Teatime with the Taliban

October 19, 2010

Teatime with the Taliban

UN al-Qaeda-watcher Richard Barrett thinks the time might be right for negotiations with the Taliban in Afghanistan. In a New York Times op-ed, Barrett says that the increasingly aggressive allied military campaign has significantly disrupted the insurgents' capabilities. So if the military has the Taliban on the run, why sit down with them now? Because, Barrett claims, reconciliation may become impossible if the militant organization gets any more degraded—a lack of leader-to-subordinate face time has started to sap the unity of the movement. And Barrett also notes that everyone in the region is ready to hammer out an agreement for various reasons (Russia, China and Iran to stem the flow of Afghan opium through their countries, and Pakistan so it can deal with the aftermath of last summer's flooding and mop up the Pakistani Taliban). And Barrett says no one will have to worry about the nexus between the Taliban and al-Qaeda: the Taliban are "pragmatic Afghans" and part of a "nationalist movement with national objectives."

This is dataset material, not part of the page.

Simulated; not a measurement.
{"material": "R-3m Ba₃V₂O₈(0001) on P6₃/mmc Al₅C₃N(0001)", "family": "junctions of semiconductors and insulators", "design": {"substrate": "Al5C3N", "film": "Ba3V2O8", "fit": 1}, "method": "One abrupt interface between two stoichiometric slabs in vacuum, at 0 K, with the film strained to the substrate. Each crystal was relaxed beforehand in r²SCAN+rVV10 in VASP. The learned potential PET-MAD ranked its faces and endings, and with D3 chose the arrangement, and but for a ferromagnet set the film's thinning and inner displacements and each slab's far face, which DFT holds as they are. r²SCAN+rVV10 in our DFT code (PAW, 480 eV, dipole correction) relaxed up to 6 Å on each side of the interface, and the same atoms of each slab alone, for up to three pairs of endings. The values are those of the pair with the highest work of separation less what its two cuts cost in the potential. Band edges are those of the unstrained bulk crystals in HSE06, plus any spin–orbit shift from r²SCAN in VASP, lined up by the atoms' potentials in each slab's middle, and followed to the interface along any field there.", "check_against_measurements": {"summary": "The valence offsets were compared with published measurements on 103 pairs, whatever face was measured, and the conduction offsets on 40, many of them derived from measured gaps. They were 0.91 and 0.93 eV off (root mean square). Half of the valence offsets were within 0.38 eV, but 19 missed by over 1 eV, and the worst by 3.9 eV. Sorted afterwards, those with a face that is said to be made neutral by a partly filled plane, or with a warning of a field, did no better than predicting no change, and those with a gap of over 6 eV were about 1.2 eV off. The work and the dipole are unchecked. About a fifth of the library was added after this comparison: most of its magnets, ordered alloys and semimetals, every crystal of over 24 atoms, and those with Pr, Nd or a noble gas.", "properties": {"valence offset": {"bar": "missed, with a mean error in a change of 0.92 eV, against a bar of 0.35 and 1.76 for predicting no change", "least_change_taken_as_resolved": "0.95 eV"}, "conduction offset": {"bar": "missed, with a mean error in a change of 0.70 eV, against a bar of 0.35 and 1.42 for predicting no change", "least_change_taken_as_resolved": "0.95 eV"}}}, "known_limit": "Where a line on other endings gives only their values, their warnings weren't printed. Such an ending may have a field, charge in its bands, next to no gap or rearranged atoms, as about half of those in a test of junctions did. Our DFT code often warns that a k-mesh, which is shifted off Γ, lacks the crystal's symmetry. For 107 bulk crystals with that warning, the HSE06 gaps were within 0.1 eV of VASP's. Its effect on the slabs is untested.", "warnings": ["Nothing tests whether the two crystals would react, or whether this interface could be grown. Other faces, endings or oxygen contents can give very different values."], "substrate": {"formula": "Al5C3N", "space_group": "P6_3/mmc", "lattice_lengths_A": [3.322, 3.322, 20.757], "face": "(0001)", "cells_in_the_ending": 1, "outer_planes_before_relaxing": "AlC, Al at 2.2 Å", "hse06_gap_eV": 2.3, "spin_orbit_coupling_included": false, "bare_ionisation_energy_eV": 4.83, "bare_electron_affinity_eV": 2.53}, "film": {"formula": "Ba3V2O8", "space_group": "R-3m", "lattice_lengths_A": [5.751, 5.751, 21.286], "face": "(0001)", "cells_in_the_ending": 1, "outer_planes_before_relaxing": "Ba, O₃ at 0.6 Å, V at 1.2 Å, BaO₂ at 2.7 Å", "hse06_gap_eV": 5.34, "spin_orbit_coupling_included": true, "bare_ionisation_energy_eV": 5.46, "bare_electron_affinity_eV": 0.11}, "fit": "1 cell of Ba₃V₂O₈(0001) on 3 of Al₅C₃N(0001), with [11-20] along [1-100], in 28.7 Å² and 93 atoms; the film is strained by +0.1% and +0.1% in the plane and +0.2% along its normal", "values": {"valence_offset_eV": -3.18, "conduction_offset_eV": -0.14, "work_of_separation_J_per_m2": 0.58, "shortest_distance_across_A": 1.98, "interface_dipole_eV": -2.55, "alignment": "between types I and II, as the two conduction edges are nearly level"}, "standard_errors": {}, "definitions": {"valence_offset_eV": "The film's valence edge less the substrate's.", "conduction_offset_eV": "The film's conduction edge less the substrate's.", "work_of_separation_J_per_m2": "The energy to part the interface into two relaxed slabs, with the film still strained.", "shortest_distance_across_A": "The shortest distance between an atom of the substrate and one of the film.", "interface_dipole_eV": "How far joining raises the film's levels against the substrate's, from where a common vacuum level puts them."}, "search": ["the learned potential PET-MAD, with D3's dispersion, relaxed 32 placings of 2 pairs of endings, and has a work of separation of 0.69 J/m² for this one", "Al₅C₃N ends, before relaxing and in one cell of its face, in AlC, Al at 2.2 Å", "Ba₃V₂O₈ ends, before relaxing and in one cell of its face, in Ba, O₃ at 0.6 Å, V at 1.2 Å, BaO₂ at 2.7 Å"], "other_endings": ["in the same DFT with Al₅C₃N ending in AlN, AlC at 2.1 Å, which ranks 0.21 J/m² behind: valence offset −0.89 eV, conduction offset +2.15 eV, dipole −0.71 eV and work of separation 0.37 J/m²"], "bonding": "shortest distance across 1.98 Å (O–Al, the film's atom first); contacts within 1.17 times their covalent radii and 0.7 Å of both atoms' shortest: O–Al 3.5 per nm² at 1.98 Å, Ba–C 3.5 per nm² at 3.00 Å, Ba–Al 7.0 per nm² at 3.12–3.36 Å", "structure": {"cell_A": [[0.0, 5.754, 0.0], [-4.983, -2.877, 0.0], [0.0, 0.0, 56.0]], "symbols": "Al N Al C Al C Al C Al Al N Al C Al C Al C Al Al N Al C Al C Al C Al Al N Al C Al C Al C Al Al N Al C Al C Al C Al Al N Al C Al C Al C Al Ba O O O V O Ba O V O O O Ba Ba O O O V O Ba O V O O O Ba Ba O O O V O Ba O V O O O Ba", "substrate_atoms": 54, "positions_from_the_learned_potential_A": [[-1.66, 0.96, 7.73], [-3.32, -0.0, 7.59], [-3.32, -0.0, 9.62], [-1.66, 0.96, 9.94], [-1.66, 0.96, 11.85], [-3.32, 0.0, 12.84], [-3.32, 1.92, 13.83], [-3.32, 1.92, 15.75], [-3.32, 0.0, 16.04], [-3.32, 1.92, 18.03], [-3.32, 0.0, 18.03], [-3.32, 0.0, 20.02], [-3.32, 1.92, 20.31], [-3.31, 1.91, 22.23], [-3.33, 0.01, 23.22], [-1.6, 0.91, 24.21], [-1.63, 0.96, 26.14], [-3.28, 0.0, 26.29], [-3.32, 3.83, 7.73], [-4.98, 2.87, 7.59], [-4.98, 2.87, 9.62], [-3.32, 3.83, 9.94], [-3.32, -1.92, 11.85], [0.0, 0.0, 12.84], [-0.0, 1.92, 13.83], [-0.0, 1.92, 15.75], [0.0, 0.0, 16.04], [-0.0, 1.92, 18.03], [0.0, 0.0, 18.03], [0.0, 0.0, 20.02], [-0.0, 1.92, 20.31], [-0.01, 1.94, 22.22], [-0.0, 5.75, 23.18], [-3.41, -1.92, 24.2], [-3.37, -1.92, 26.12], [-0.0, 5.73, 26.73], [-4.98, 0.96, 7.73], [-1.66, 2.87, 7.59], [-1.66, 2.87, 9.62], [-4.98, 0.96, 9.94], [-4.98, 0.96, 11.85], [-1.66, 2.88, 12.84], [-1.66, 4.8, 13.83], [-1.66, 4.8, 15.75], [-1.66, 2.88, 16.04], [-1.66, 4.8, 18.03], [-1.66, 2.88, 18.03], [-1.66, 2.88, 20.02], [-1.66, 4.8, 20.31], [-1.67, 4.78, 22.23], [-1.66, 2.88, 23.24], [-4.96, 1.02, 24.23], [-0.01, 3.83, 26.17], [-1.72, 2.88, 26.15], [-2.15, -0.1, 48.41], [-2.21, 2.87, 47.94], [-4.69, -1.65, 47.95], [-4.52, 1.35, 47.96], [-3.81, 2.77, 47.36], [-2.15, -0.11, 45.94], [-0.48, 2.78, 45.87], [-3.83, 2.76, 45.65], [-2.15, -0.1, 44.23], [-3.76, -0.18, 43.66], [-1.27, 4.3, 43.66], [-1.42, 1.34, 43.67], [-3.81, 2.77, 43.09], [-0.49, 2.78, 41.45], [-0.54, -0.02, 40.87], [-3.03, 1.25, 40.88], [-2.88, -1.54, 40.88], [-2.15, -0.1, 40.29], [-0.49, 2.77, 38.84], [-3.81, 2.78, 38.71], [-2.15, -0.1, 38.59], [-0.49, 2.77, 37.14], [-2.1, 2.69, 36.55], [-4.59, -1.46, 36.55], [-4.74, 1.34, 36.56], [-2.15, -0.1, 35.98], [-3.81, 2.78, 34.34], [-3.86, -0.02, 33.76], [-1.37, 4.13, 33.77], [-1.22, 1.34, 33.77], [-0.49, 2.78, 33.21], [-4.24, 2.8, 31.46], [-2.03, -0.13, 31.63], [-0.56, 2.8, 31.52], [-3.68, 2.76, 29.85], [-4.98, 2.82, 28.64], [-2.78, 1.37, 29.57], [-2.69, 4.1, 29.57], [-0.38, 2.71, 29.01]], "relaxed_positions_A": [[-1.66, 0.96, 7.73], [-3.32, -0.0, 7.59], [-3.32, -0.0, 9.62], [-1.66, 0.96, 9.94], [-1.66, 0.96, 11.85], [-3.32, 0.0, 12.84], [-3.32, 1.92, 13.83], [-3.32, 1.92, 15.75], [-3.32, 0.0, 16.04], [-3.32, 1.92, 18.03], [-3.32, 0.0, 18.03], [-3.32, 0.0, 20.02], [-3.32, 1.92, 20.31], [-3.31, 1.92, 22.23], [-3.32, 0.01, 23.23], [-1.6, 0.92, 24.22], [-1.62, 0.97, 26.15], [-3.27, 0.01, 26.3], [-3.32, 3.83, 7.73], [-4.98, 2.87, 7.59], [-4.98, 2.87, 9.62], [-3.32, 3.83, 9.94], [-3.32, -1.92, 11.85], [0.0, 0.0, 12.84], [0.0, 1.92, 13.83], [0.0, 1.92, 15.75], [0.0, 0.0, 16.04], [0.0, 1.92, 18.03], [0.0, 0.0, 18.03], [0.0, 0.0, 20.02], [0.0, 1.92, 20.31], [-0.01, 1.95, 22.23], [-0.0, 5.76, 23.19], [-3.41, -1.91, 24.22], [-3.37, -1.91, 26.14], [-0.0, 5.72, 26.72], [-4.98, 0.96, 7.73], [-1.66, 2.87, 7.59], [-1.66, 2.87, 9.62], [-4.98, 0.96, 9.94], [-4.98, 0.96, 11.85], [-1.66, 2.88, 12.84], [-1.66, 4.8, 13.83], [-1.66, 4.8, 15.75], [-1.66, 2.88, 16.04], [-1.66, 4.8, 18.03], [-1.66, 2.88, 18.03], [-1.66, 2.88, 20.02], [-1.66, 4.8, 20.31], [-1.67, 4.79, 22.23], [-1.66, 2.89, 23.25], [-4.96, 1.02, 24.24], [-0.0, 3.82, 26.18], [-1.72, 2.89, 26.14], [-2.12, -0.15, 48.37], [-2.19, 2.82, 47.9], [-4.66, -1.69, 47.91], [-4.5, 1.3, 47.92], [-3.79, 2.72, 47.32], [-2.13, -0.16, 45.9], [-0.46, 2.74, 45.83], [-3.8, 2.71, 45.61], [-2.12, -0.15, 44.19], [-3.74, -0.23, 43.63], [-1.25, 4.25, 43.63], [-1.39, 1.29, 43.63], [-3.79, 2.73, 43.05], [-0.46, 2.73, 41.41], [-0.51, -0.07, 40.83], [-3.0, 1.21, 40.84], [-2.86, -1.59, 40.84], [-2.12, -0.15, 40.25], [-0.46, 2.72, 38.81], [-3.78, 2.73, 38.68], [-2.13, -0.15, 38.55], [-0.46, 2.73, 37.1], [-2.08, 2.64, 36.52], [-4.57, -1.51, 36.52], [-4.71, 1.29, 36.52], [-2.13, -0.15, 35.94], [-3.79, 2.73, 34.3], [-3.83, -0.07, 33.72], [-1.34, 4.08, 33.73], [-1.2, 1.29, 33.73], [-0.46, 2.73, 33.16], [-4.21, 2.74, 31.51], [-1.99, -0.16, 31.56], [-0.54, 2.73, 31.48], [-3.68, 2.72, 29.87], [-5.0, 2.8, 28.7], [-2.81, 1.31, 29.55], [-2.68, 4.03, 29.58], [-0.36, 2.68, 28.93]], "largest_force_eV_per_A": 0.061}, "run_times": ["structure search with the learned potential PET-MAD and D3 (93 atoms): 179 s on 16 vCPUs (AMD EPYC).", "r²SCAN+rVV10 potentials and edges of a bulk crystal in our DFT code, 2 runs (13 to 18 atoms): 6 to 10 s each on 16 vCPUs (AMD EPYC).", "HSE06 band edges of a bulk crystal in our DFT code, 2 runs (13 to 18 atoms): 8 to 21 s each on 16 vCPUs (AMD EPYC).", "r²SCAN+rVV10 relaxation of a slab in our DFT code, 5 runs (39 to 93 atoms): 25 to 265 s each on 16 vCPUs (AMD EPYC, Intel Xeon).", "r²SCAN+rVV10 single point of a slab in our DFT code, 5 runs (39 to 93 atoms): 12 to 111 s each on 16 vCPUs (AMD EPYC, Intel Xeon)."]}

Wall Street Journal columnist Bret Stephens, on the other hand, is not so sure. He writes that sitting down with militant leaders "risks turning Afghanistan into another Vietnam." He thinks negotiating with the enemy back then was just a substitute for changing an unworkable strategy, and only led to a "meaningless" agreement that North Vietnam "refused to honor" and America failed to enforce. But Afghanistan "remains eminently winnable." Offer amnesty to deserters, sure, but "high-level negotations are another story." There is only one way to win in Afghanistan, Stephens says (after claiming that the Taliban would not only steal from Ho Chi Minh's negotiating playbook, but Sinn Fein's and Kim Jong Il's, too) and that is "a series of decisive military blows that give them no other option."

Washington Post columnist David Ignatius thinks U.S. commander General David Petraeus is trying to have it both ways. He's "shooting more" but also "talking more." And "Petraeus and his advisers have come up with an ingenious" way to "finesse" that problematic timeline for withdrawal, which starts next July (and gives the Taliban, Petraeus reportedly worries, hope that they can wait out U.S. forces). Ignatius says that the general is pushing NATO to sign off on Afghan President Hamid Karzai's proposal to set 2014 as the deadline for transferring security to Afghan forces—effectively "adding three years to the clock."